You can easily spot the change in sentiment by simply pulling up a few Facebook headiness from your favorite news site. Instead of the financial press tripping over itself to revel in Facebook’s rocketing share price, we’re now seeing how-to articles describing steps you need to take to delete your account to make sure Zuckerberg can’t get his paws on your precious personal data.
Sure, hating on Facebook is nothing new. But that hatred is now going mainstream. This negative Facebook news cycle is far from over. Each new development has a good chance to impact shares — whether we’re talking new privacy concerns, user engagement, or top management testifying before Congress.

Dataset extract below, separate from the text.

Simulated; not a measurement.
{"formula": "BiAuSnTe3", "space_group": "P2_1/m", "property": "refractive index and optical absorption", "method": {"name": "r²SCAN+rVV10 by independent particles, moved to HSE06's gap, without excitons, local fields, phonons or spin–orbit coupling", "program": "dft", "known_error": "In our tests on 54 crystals with direct gaps over 1.2 eV, it missed the refractive index measured below the gap by 3% on average, while Abbe numbers were about a quarter too high, and absorption near the edge was often only half the measured."}, "notes": ["If p, d or f levels of Bi, Au and Te form a band edge, spin–orbit coupling mixes them, which can shrink the spread between polarisations.", "The onsets share the error of HSE06's gap. In our tests on 56 compounds of Tl, Pb or Bi, HSE06 without spin–orbit coupling missed the measured gap by 0.5 eV on average, and was usually too wide.", "Coordinates of k are in the reciprocal axes of the conventional cell.", "The remaining notes are on the crystal's structure and ground state.", "The ground state's two gaps alone don't show whether spin–orbit coupling has inverted the bands.", "Without spin–orbit coupling, the gap in r²SCAN+rVV10 of a compound of Pb, Bi or Po can be far wider than the real one, as it is in PbTe and Bi₂Te₃.", "With spin–orbit coupling a gap in r²SCAN+rVV10 is usually too narrow, unless the bands are inverted, so it needn't be nearer the real one than the gap without."], "caution": "Some of these results are doubtful; see the notes after them.", "values": {"refractive_index_at_long_wavelengths": 4.76, "electronic_permittivity": 22.6, "refractive_index_at_589_nm": 5.53, "refractive_index_at_589_nm_by_polarisation": {"nearly perpendicular to the bc plane": 5.31, "along b": 6.11, "at 4° from c": 5.41}, "birefringence_at_long_wavelengths": 0.845, "birefringence_at_589_nm": 0.791, "abbe_number": null, "onset_of_direct_absorption_at_1_per_μm_eV": 1.2, "onset_above_band_gap_eV": 0.33, "onset_of_direct_absorption_at_10_per_μm_eV": 1.45, "direct_absorption_at_589_nm_per_μm": 81, "efficiency_of_an_ideal_solar_cell_0.5_μm_thick_by_direct_absorption_percent": 21.4}, "structure": {"cell": {"a": 8.529, "b": 4.341, "c": 10.148, "beta": 100.59}, "sites": [["Bi", "2e", 0.1686, 0.25, 0.1405], ["Au", "2e", 0.5712, 0.25, 0.5833], ["Sn", "2e", 0.6773, 0.25, 0.3076], ["Te", "2e", 0.0889, 0.25, 0.8383], ["Te", "2e", 0.2207, 0.25, 0.4687], ["Te", "2e", 0.5674, 0.25, 0.8553]], "relaxed_in": "r²SCAN+rVV10", "starting_structure": "a calculated one from the Alexandria database"}, "ground_state": {"method": "r²SCAN+rVV10", "program": "dft", "energy_above_hull_meV_per_atom": 89, "magnetic_order": "none"}, "notes_on_the_results": {"notes": ["Every transition is moved up by 0.34 eV, which makes the least direct gap 1.19 eV, as in HSE06. The band gap in HSE06 is 0.88 eV, and without phonons nothing is absorbed between the two.", "The transition across r²SCAN+rVV10's least direct gap, at a point near k = (0.01, 0.05, −0.02), is allowed: its Kane energy 2|p|²/m is 1.95 eV, as a mean over polarisations.", "Some polarisation reaches 1 per μm at 1.19 eV, and at 1.36 eV all of them do, a spread of 0.17 eV. The first polarisation lies along b and the last at 11° from a, 90° apart.", "Up to 8 eV, the mean ε₂, smoothed by 0.1 eV, has a peak of 42 at 2.0 eV.", "Light of 589 nm lies above the direct gap, so the index there is the real part of a complex one, which we haven't tested and which can change fast with the wavelength. The mean index doesn't rise from 656 nm to 486, where it is 6.80 and 4.49, so it has no Abbe number.", "Sunlight (AM1.5G) offers 52.1 mA/cm² above the band gap of 0.88 eV, of which a film 500 nm thick on a mirror, with no reflection at its front, absorbs 39.6 by direct transitions. With only the radiative loss of a perfect absorber with that gap, a film's efficiency would be 21.4%.", "Spin–orbit coupling, which is left out, narrows the least direct gap by 0.47 eV, and may move the onsets by as much. A solar cell's efficiency could be far from this one.", "Spin–orbit coupling may invert these bands, which would make this spectrum's edge false.", "The remaining notes are on the crystal's structure and ground state.", "Started from a learned potential's guess instead, DFT relaxes the crystal into another form, with space group P2_1/m and 31.38 Å³ per atom, which is 18 meV per atom lower, and which the energy above the hull doesn't count."]}, "run_times": {"this_property": ["HSE06 single point with band energies (12 atoms, 50 k-points, bands at 12 k-points): 47 s on 16 vCPUs (AMD EPYC).", "r²SCAN+rVV10 single point with independent-particle optics (12 atoms, 96 k-points, 48-point k-mesh for the optics, 161 bands, k·p interpolation between the k-points): 50 s on 16 vCPUs (AMD EPYC).", "r²SCAN+rVV10 single point with independent-particle optics (12 atoms, 96 k-points, 1 k-point for the optics, 20 empty bands): 21 s on 16 vCPUs (AMD EPYC).", "Together these used 31 vCPU-minutes."]}}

This scandal probably isn’t the end of Facebook. After all, Facebook isn’t a vulnerable tech startup trying to find its way in the world as a public company. It’s a money-making machine. It will weather the storm eventually. But it’s recovery will probably take a lot longer than a couple of weeks to play out. When it does flash a strong buy signal, we’ll be ready…
Reprinted courtesy of The Rude Awakening. Go here to sign up free.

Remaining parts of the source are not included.